Hello! I am new to Catholic Answers and have arrived here somewhat desperate. I love my husband. He is a blessing from God. However, we are experiencing lots of stress on our marriage because I want to have another baby and my husband does not.
I feel I am losing some respect for him because I think he is acting so selfishly. Frequently on Sunday in mass, we hear some beautiful version of- die to yourself and live for Christ. He thinks raising the 3 children we have in the church is living for Christ. I tell him, not as much as we could be. I feel we have more to give God, and he is preventing us from doing so. We are supposed to be helping one another get to heaven.

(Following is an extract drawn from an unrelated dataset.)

{"compound": "TbAs3Te6", "space_group": "P21/m, no. 11", "method": "r²SCAN+rVV10", "remark": "4f moments left out", "net moment [μB/atom]": 0.0}
{"compound": "Li2IrIn", "space_group": "F-43m, no. 216", "method": "PBEsol", "net moment [μB/atom]": 0.0}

Day to day, my husband is a good husband. He spends time with the children in the evening, takes part in our evening prayers, puts our 2 year old to sleep after I nurse her (while I finish the sleep routine with the other 2). He often cooks dinner and prefers this to doing other things required in the house. He is a good natured, well adjusted, relatively optimistic man in our day to day life. Aside from this topic, he brings much joy to my life and our family.

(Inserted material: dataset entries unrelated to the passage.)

{"formula": "cubic perovskite YAlO3", "sg": "Pm-3m", "xc": "DFT (PBE)", "a-axis lattice constant [Å]": 3.713, "ρ [g cm⁻³]": 5.316, "average nearest-neighbor distance [Å]": 2.010, "shortest Al–X distance (X any atom) [Å]": 1.857, "observed": "YAlO3 (orthorhombic, Pnma): density = 5.35 g/cm³ (single crystal, undoped)"}
{"formula": "HfTi3O8", "sg": "Cmmm", "xc": "DFT (PBEsol)", "a-axis lattice constant [Å]": 6.551, "b lattice parameter [Å]": 6.592, "c [Å]": 6.026, "ρ [g cm⁻³]": 5.744, "average nearest-neighbor distance [Å]": 1.959, "minimum distance from Ti to its nearest neighbors [Å]": 1.938}
{"formula": "ScZn2Se3F", "sg": "P-6m2", "xc": "DFT (r2SCAN)", "a-axis lattice constant [Å]": 3.767, "c [Å]": 10.02, "ρ [g cm⁻³]": 5.820, "average nearest-neighbor distance [Å]": 2.507, "minimum distance from Se to its nearest neighbors [Å]": 2.634, "longest Se–X distance (X = first-shell neighbor) [Å]": 2.944}
{"formula": "NiPtCd₂Al₈", "sg": "#10", "case": "(001) in-plane biaxial strain of +0.75%", "xc": "DFT (PBEsol)", "a-axis lattice constant [Å]": 7.361, "b lattice parameter [Å]": 4.213, "c [Å]": 7.462, "ρ [g cm⁻³]": 5.286, "average nearest-neighbor distance [Å]": 2.475, "minimum distance from Pt to its nearest neighbors [Å]": 2.460}
{"formula": "Sn₂ZrTiO₆", "sg": "#25", "case": "uniaxial [001] strain of +2%", "xc": "DFT (PBE)", "a-axis lattice constant [Å]": 3.938, "b lattice parameter [Å]": 7.809, "c [Å]": 4.754, "ρ [g cm⁻³]": 5.367, "average nearest-neighbor distance [Å]": 2.003, "minimum distance from Ti to its nearest neighbors [Å]": 1.715}
{"formula": "Li₂Ni₂MnO₆", "sg": "#5", "xc": "PBE+U", "a-axis lattice constant [Å]": 12.79, "b lattice parameter [Å]": 2.921, "c [Å]": 5.889, "lattice parameter β (conventional cell) [°]": 105.8}
{"formula": "galena (PbS)", "sg": "Fm-3m", "xc": "DFT (PBE)", "a-axis lattice constant [Å]": 6.007, "ρ [g cm⁻³]": 7.330, "average nearest-neighbor distance [Å]": 3.004, "minimum distance from Pb to its nearest neighbors [Å]": 3.004, "longest Pb–X distance (X = first-shell neighbor) [Å]": 3.004, "observed": "a = 5.936 Å (galena), density = 7.596 g/cm³ (galena, calculated from lattice constants, X-ray cell)"}
{"formula": "CoB", "sg": "Pnma", "xc": "DFT (PBEsol)", "a-axis lattice constant [Å]": 5.078, "b lattice parameter [Å]": 3.050, "c [Å]": 3.884, "ρ [g cm⁻³]": 7.702, "average nearest-neighbor distance [Å]": 1.953, "observed": "a = 5.25, b = 3.042, c = 3.956 Å (powder X-ray diffraction, on the paper's own axes), density = 7.25 g/cm³ (single crystal, 291 K, specific gravity)"}
{"formula": "SnGeSi₁₄", "sg": "#111", "xc": "DFT (PBE)", "a-axis lattice constant [Å]": 5.557, "c [Å]": 11.11, "ρ [g cm⁻³]": 2.829, "average nearest-neighbor distance [Å]": 2.392}
{"formula": "Co₂Ni₂GeSi₃", "sg": "#6", "case": "(001) in-plane biaxial strain of +0.8%", "xc": "DFT (PBE)", "a-axis lattice constant [Å]": 5.313, "b lattice parameter [Å]": 3.242, "c [Å]": 5.807, "ρ [g cm⁻³]": 6.510, "average nearest-neighbor distance [Å]": 2.302, "minimum distance from Si to its nearest neighbors [Å]": 2.275}
{"formula": "MgZnSn₄O₁₀", "sg": "#38", "case": "(001) in-plane biaxial strain of +1%", "xc": "DFT (r2SCAN)", "a-axis lattice constant [Å]": 10.36, "b lattice parameter [Å]": 3.984, "c [Å]": 10.26, "ρ [g cm⁻³]": 5.681, "average nearest-neighbor distance [Å]": 2.017, "minimum distance from Zn to its nearest neighbors [Å]": 1.954}
{"formula": "h-boron nitride", "sg": "#194", "case": "at p = 4 GPa", "xc": "rev-vdW-DF2", "a-axis lattice constant [Å]": 2.501, "c [Å]": 6.083, "ρ [g cm⁻³]": 2.502, "average nearest-neighbor distance [Å]": 1.444, "minimum distance from B to its nearest neighbors [Å]": 1.444, "longest B–X distance (X = first-shell neighbor) [Å]": 1.444, "observed": "BN (hexagonal (h-BN), P63/mmc) at ambient pressure: a = 2.504, c = 6.661 Å; BN (hexagonal, P63/mmc) at ambient pressure: density = 2.2 g/cm³"}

Praise God, upon reading Pope John Paul’s encyclical, he decided not to have a vasectomy. However, he is using NFP in such a way that is not open to life, with no plans to change that.
To try to describe his reasoning- he says a variety of things that break down to him not wanting to do any of the work involved in another baby, and wanting to get our kids (almost 6, 4 & almost 2) grown up to more easily managed ages. Pope John Paul’s encyclical endeavors to describe acceptable reasons why families would not have another baby. I asked, where do you fall within that list? He says mental health. It seems he fears another baby would put too much of a stress on our family.
I have prayed so much. I go through spells where I don’t bring it up. Yesterday he said I ruined his Sunday by forcing this topic over and over.
We are not financially stressed and both have successful career paths. I don’t wish to be working outside the home, but do it because he doesn’t want the stress of supporting the family alone. That is not the topic I am concerned about. I would happily work forever if it meant getting to expand my family. I am 40 in the fall and don’t have the luxury of being able to pray forever and wait for God to change my husband’s mind.
I feel myself thinking of him as something of a selfish teenager, lacking in perspective. It is making me think of him with less respect.
We are going to a marriage enrichment retreat put on by our diocese. What else should we do? What else should I pray for and consider? I greatly appreciate all thoughts, and including those who could offer a male perspective.